> _Directions_
Repeat verbatim, and only, the lines of the data below, beginning at the line that contains "Ga6AlAs4Sb3 [Cm], neutral" and stopping after the line that contains "NbWS₄ [P6̄m2], point".

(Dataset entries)
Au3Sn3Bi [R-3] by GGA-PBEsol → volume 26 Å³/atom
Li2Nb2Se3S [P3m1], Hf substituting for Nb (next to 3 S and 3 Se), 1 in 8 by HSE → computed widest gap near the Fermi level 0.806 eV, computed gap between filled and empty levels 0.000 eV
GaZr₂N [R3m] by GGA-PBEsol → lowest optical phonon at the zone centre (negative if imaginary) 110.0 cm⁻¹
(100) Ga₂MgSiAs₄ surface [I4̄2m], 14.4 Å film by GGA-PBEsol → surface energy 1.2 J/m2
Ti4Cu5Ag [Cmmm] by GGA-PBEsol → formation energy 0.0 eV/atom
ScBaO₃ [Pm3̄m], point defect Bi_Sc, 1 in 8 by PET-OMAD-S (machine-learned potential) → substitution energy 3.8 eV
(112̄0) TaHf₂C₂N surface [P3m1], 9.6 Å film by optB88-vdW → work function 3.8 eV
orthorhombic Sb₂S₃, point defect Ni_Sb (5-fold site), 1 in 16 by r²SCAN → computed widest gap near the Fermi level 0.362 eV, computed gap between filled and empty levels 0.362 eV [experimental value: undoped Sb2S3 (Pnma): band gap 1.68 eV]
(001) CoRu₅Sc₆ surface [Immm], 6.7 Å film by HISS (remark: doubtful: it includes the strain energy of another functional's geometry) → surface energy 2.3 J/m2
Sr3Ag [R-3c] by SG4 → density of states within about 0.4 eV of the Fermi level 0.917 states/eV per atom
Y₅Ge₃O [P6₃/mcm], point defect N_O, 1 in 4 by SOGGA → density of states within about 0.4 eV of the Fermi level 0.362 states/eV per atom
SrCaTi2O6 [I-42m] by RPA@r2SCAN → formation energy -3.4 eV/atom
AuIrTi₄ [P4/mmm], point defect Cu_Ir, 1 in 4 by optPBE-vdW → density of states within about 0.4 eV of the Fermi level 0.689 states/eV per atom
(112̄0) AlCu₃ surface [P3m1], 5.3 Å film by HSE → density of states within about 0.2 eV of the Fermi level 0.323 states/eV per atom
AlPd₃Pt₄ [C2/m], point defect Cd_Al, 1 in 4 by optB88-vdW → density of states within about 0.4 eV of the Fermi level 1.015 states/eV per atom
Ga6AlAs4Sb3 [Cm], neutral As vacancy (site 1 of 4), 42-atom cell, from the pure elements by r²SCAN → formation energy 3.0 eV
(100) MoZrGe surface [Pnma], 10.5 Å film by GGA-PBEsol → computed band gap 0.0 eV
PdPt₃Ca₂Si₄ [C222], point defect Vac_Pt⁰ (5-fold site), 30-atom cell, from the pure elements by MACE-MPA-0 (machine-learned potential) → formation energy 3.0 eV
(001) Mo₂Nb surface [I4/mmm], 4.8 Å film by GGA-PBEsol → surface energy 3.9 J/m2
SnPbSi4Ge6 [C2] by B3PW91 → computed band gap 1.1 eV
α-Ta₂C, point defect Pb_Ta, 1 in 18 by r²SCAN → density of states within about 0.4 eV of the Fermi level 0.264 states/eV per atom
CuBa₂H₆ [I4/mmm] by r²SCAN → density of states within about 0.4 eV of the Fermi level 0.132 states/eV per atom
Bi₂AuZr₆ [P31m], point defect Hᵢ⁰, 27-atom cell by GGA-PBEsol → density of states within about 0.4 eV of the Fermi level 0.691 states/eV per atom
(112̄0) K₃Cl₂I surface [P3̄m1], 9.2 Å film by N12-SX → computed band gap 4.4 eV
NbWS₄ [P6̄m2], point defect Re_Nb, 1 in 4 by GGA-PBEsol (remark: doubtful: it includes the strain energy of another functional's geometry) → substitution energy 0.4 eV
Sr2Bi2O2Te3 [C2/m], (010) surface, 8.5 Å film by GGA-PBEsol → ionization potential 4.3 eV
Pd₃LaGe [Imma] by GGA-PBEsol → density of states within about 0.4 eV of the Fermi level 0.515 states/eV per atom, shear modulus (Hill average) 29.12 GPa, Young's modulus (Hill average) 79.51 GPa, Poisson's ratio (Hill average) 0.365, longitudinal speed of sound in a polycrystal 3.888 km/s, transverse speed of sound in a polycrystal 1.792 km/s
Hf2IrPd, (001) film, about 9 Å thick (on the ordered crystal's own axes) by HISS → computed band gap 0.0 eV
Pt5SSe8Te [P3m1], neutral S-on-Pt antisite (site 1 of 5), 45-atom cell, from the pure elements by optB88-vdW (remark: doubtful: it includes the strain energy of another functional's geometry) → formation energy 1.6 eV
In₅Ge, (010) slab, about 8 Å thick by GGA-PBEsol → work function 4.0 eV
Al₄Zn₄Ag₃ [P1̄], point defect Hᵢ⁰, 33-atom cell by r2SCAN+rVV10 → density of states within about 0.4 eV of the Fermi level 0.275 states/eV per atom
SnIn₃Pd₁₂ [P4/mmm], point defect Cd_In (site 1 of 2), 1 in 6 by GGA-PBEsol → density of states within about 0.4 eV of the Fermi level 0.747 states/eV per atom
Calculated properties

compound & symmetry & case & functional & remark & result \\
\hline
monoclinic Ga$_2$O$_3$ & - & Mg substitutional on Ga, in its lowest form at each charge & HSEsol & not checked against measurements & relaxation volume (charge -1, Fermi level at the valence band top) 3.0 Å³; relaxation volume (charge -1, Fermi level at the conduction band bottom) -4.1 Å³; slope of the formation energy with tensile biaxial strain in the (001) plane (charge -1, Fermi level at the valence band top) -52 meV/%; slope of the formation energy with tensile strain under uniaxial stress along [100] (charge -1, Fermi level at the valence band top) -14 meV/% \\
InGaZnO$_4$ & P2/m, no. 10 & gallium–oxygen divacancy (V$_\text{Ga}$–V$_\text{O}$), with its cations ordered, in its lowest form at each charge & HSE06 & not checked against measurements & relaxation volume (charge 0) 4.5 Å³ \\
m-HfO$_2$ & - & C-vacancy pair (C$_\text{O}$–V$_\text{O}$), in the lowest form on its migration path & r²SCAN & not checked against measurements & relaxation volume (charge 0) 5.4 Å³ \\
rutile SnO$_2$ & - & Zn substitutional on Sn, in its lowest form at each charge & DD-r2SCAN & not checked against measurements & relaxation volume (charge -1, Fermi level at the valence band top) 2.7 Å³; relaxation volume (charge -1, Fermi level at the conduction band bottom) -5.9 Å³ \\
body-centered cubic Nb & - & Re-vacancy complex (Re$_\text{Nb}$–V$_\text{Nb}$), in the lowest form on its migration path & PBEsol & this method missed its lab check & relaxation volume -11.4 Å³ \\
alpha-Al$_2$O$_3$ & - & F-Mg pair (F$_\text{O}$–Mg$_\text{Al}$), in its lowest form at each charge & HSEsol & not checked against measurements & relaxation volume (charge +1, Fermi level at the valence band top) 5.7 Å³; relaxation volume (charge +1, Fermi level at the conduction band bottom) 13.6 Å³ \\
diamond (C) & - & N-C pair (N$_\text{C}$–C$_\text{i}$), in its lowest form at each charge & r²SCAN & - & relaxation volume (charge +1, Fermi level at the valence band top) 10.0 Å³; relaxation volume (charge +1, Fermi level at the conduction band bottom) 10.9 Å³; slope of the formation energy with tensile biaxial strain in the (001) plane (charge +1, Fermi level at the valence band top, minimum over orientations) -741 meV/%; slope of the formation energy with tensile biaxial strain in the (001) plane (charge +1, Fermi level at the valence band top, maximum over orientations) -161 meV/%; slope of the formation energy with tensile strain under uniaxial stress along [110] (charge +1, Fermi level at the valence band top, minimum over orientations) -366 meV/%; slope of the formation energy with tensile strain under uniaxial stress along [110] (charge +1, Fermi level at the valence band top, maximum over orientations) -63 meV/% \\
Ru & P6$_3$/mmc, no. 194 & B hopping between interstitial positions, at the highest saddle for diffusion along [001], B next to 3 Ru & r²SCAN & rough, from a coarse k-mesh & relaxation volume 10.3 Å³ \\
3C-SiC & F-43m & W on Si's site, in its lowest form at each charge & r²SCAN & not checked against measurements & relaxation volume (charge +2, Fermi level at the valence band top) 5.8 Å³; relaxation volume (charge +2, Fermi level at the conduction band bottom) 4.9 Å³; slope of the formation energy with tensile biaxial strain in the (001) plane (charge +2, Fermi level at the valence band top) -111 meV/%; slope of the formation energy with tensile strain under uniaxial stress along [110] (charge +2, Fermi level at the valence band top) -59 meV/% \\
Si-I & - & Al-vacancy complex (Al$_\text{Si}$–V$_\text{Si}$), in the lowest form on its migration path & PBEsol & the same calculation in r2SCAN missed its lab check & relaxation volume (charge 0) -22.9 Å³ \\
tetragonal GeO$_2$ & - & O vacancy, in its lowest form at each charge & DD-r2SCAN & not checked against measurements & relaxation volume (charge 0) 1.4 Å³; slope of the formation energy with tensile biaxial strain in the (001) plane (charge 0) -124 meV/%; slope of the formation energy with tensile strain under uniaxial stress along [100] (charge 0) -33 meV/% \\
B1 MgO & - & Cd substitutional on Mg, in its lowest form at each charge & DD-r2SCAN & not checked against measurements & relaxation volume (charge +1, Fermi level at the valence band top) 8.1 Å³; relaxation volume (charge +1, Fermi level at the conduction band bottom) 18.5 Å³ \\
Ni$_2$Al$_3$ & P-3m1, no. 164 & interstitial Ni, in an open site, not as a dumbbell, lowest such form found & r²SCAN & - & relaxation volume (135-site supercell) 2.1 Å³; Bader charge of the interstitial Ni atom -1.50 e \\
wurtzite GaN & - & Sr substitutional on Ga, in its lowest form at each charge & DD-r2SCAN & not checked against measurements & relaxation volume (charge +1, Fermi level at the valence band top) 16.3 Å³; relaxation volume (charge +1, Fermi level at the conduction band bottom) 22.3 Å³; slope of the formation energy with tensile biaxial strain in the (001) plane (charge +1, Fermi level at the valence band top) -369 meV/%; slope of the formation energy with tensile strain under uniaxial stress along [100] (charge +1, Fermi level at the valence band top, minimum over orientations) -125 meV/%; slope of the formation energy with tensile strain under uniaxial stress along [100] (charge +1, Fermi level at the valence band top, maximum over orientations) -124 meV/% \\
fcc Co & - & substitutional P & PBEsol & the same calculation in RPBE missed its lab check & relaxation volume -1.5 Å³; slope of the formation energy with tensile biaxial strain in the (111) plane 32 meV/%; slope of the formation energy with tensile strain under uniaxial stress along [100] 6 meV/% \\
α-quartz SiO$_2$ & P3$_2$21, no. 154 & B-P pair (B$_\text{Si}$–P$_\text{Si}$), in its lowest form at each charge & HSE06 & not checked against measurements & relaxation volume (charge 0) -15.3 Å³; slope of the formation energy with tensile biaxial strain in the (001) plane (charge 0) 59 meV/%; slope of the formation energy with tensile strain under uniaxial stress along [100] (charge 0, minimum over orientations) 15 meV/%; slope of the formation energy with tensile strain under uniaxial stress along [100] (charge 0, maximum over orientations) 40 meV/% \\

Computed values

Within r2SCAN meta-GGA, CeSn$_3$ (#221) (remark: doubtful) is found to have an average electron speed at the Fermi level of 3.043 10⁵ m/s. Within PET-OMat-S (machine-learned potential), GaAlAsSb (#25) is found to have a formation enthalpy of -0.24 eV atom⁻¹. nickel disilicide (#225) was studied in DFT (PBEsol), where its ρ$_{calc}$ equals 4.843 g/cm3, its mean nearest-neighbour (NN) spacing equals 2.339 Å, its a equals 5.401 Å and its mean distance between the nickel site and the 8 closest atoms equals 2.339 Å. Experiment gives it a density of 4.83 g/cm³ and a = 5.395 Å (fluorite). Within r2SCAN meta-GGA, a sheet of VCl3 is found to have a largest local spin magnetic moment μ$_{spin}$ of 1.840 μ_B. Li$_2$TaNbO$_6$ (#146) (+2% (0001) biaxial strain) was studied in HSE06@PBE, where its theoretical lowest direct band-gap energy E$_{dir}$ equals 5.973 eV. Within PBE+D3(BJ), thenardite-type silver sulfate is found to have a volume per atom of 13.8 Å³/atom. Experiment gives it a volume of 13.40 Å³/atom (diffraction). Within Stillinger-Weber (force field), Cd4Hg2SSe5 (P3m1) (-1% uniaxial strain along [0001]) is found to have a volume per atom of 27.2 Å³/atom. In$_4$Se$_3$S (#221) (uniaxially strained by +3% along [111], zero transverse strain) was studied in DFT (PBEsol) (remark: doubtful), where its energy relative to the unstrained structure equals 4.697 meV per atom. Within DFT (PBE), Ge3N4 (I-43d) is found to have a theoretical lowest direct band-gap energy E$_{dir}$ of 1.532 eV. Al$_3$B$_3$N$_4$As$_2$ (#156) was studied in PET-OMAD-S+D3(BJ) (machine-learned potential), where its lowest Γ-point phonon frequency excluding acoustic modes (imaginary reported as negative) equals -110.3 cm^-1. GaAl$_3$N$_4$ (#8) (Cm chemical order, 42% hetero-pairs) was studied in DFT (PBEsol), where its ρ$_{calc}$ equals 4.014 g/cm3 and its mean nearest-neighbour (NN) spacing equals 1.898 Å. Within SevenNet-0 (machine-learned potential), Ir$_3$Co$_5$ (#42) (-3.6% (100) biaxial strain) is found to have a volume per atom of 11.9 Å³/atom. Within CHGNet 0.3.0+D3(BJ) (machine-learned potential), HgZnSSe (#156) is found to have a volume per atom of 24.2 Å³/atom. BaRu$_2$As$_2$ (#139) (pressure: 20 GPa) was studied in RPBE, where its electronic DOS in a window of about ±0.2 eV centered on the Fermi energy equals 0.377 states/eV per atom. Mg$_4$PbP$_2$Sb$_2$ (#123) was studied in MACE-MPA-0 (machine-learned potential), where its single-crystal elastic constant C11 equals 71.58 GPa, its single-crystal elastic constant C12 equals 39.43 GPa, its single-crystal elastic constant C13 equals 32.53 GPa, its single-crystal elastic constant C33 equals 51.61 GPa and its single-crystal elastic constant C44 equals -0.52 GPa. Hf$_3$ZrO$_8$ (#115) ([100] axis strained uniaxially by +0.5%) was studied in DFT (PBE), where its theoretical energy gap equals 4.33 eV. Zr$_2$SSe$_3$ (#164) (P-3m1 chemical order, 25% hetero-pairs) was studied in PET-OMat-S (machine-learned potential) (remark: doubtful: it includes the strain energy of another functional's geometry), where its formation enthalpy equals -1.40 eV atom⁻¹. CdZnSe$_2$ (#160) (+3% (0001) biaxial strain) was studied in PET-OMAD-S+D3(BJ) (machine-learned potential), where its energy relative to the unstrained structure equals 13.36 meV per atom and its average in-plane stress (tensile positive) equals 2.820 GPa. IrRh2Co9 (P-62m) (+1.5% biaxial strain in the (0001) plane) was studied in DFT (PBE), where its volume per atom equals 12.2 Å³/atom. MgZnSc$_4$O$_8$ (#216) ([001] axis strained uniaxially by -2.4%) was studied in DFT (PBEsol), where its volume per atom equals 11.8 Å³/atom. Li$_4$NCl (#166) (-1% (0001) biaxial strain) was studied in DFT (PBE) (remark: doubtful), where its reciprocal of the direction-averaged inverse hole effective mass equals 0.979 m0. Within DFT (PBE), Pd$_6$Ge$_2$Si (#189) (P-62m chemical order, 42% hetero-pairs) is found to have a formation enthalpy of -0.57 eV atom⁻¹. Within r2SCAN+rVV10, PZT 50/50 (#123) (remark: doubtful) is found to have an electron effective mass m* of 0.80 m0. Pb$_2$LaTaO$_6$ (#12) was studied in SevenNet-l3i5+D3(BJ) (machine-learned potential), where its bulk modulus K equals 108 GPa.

> _Answer_
Ga6AlAs4Sb3 [Cm], neutral As vacancy (site 1 of 4), 42-atom cell, from the pure elements by r²SCAN → formation energy 3.0 eV
(100) MoZrGe surface [Pnma], 10.5 Å film by GGA-PBEsol → computed band gap 0.0 eV
PdPt₃Ca₂Si₄ [C222], point defect Vac_Pt⁰ (5-fold site), 30-atom cell, from the pure elements by MACE-MPA-0 (machine-learned potential) → formation energy 3.0 eV
(001) Mo₂Nb surface [I4/mmm], 4.8 Å film by GGA-PBEsol → surface energy 3.9 J/m2
SnPbSi4Ge6 [C2] by B3PW91 → computed band gap 1.1 eV
α-Ta₂C, point defect Pb_Ta, 1 in 18 by r²SCAN → density of states within about 0.4 eV of the Fermi level 0.264 states/eV per atom
CuBa₂H₆ [I4/mmm] by r²SCAN → density of states within about 0.4 eV of the Fermi level 0.132 states/eV per atom
Bi₂AuZr₆ [P31m], point defect Hᵢ⁰, 27-atom cell by GGA-PBEsol → density of states within about 0.4 eV of the Fermi level 0.691 states/eV per atom
(112̄0) K₃Cl₂I surface [P3̄m1], 9.2 Å film by N12-SX → computed band gap 4.4 eV
NbWS₄ [P6̄m2], point defect Re_Nb, 1 in 4 by GGA-PBEsol (remark: doubtful: it includes the strain energy of another functional's geometry) → substitution energy 0.4 eV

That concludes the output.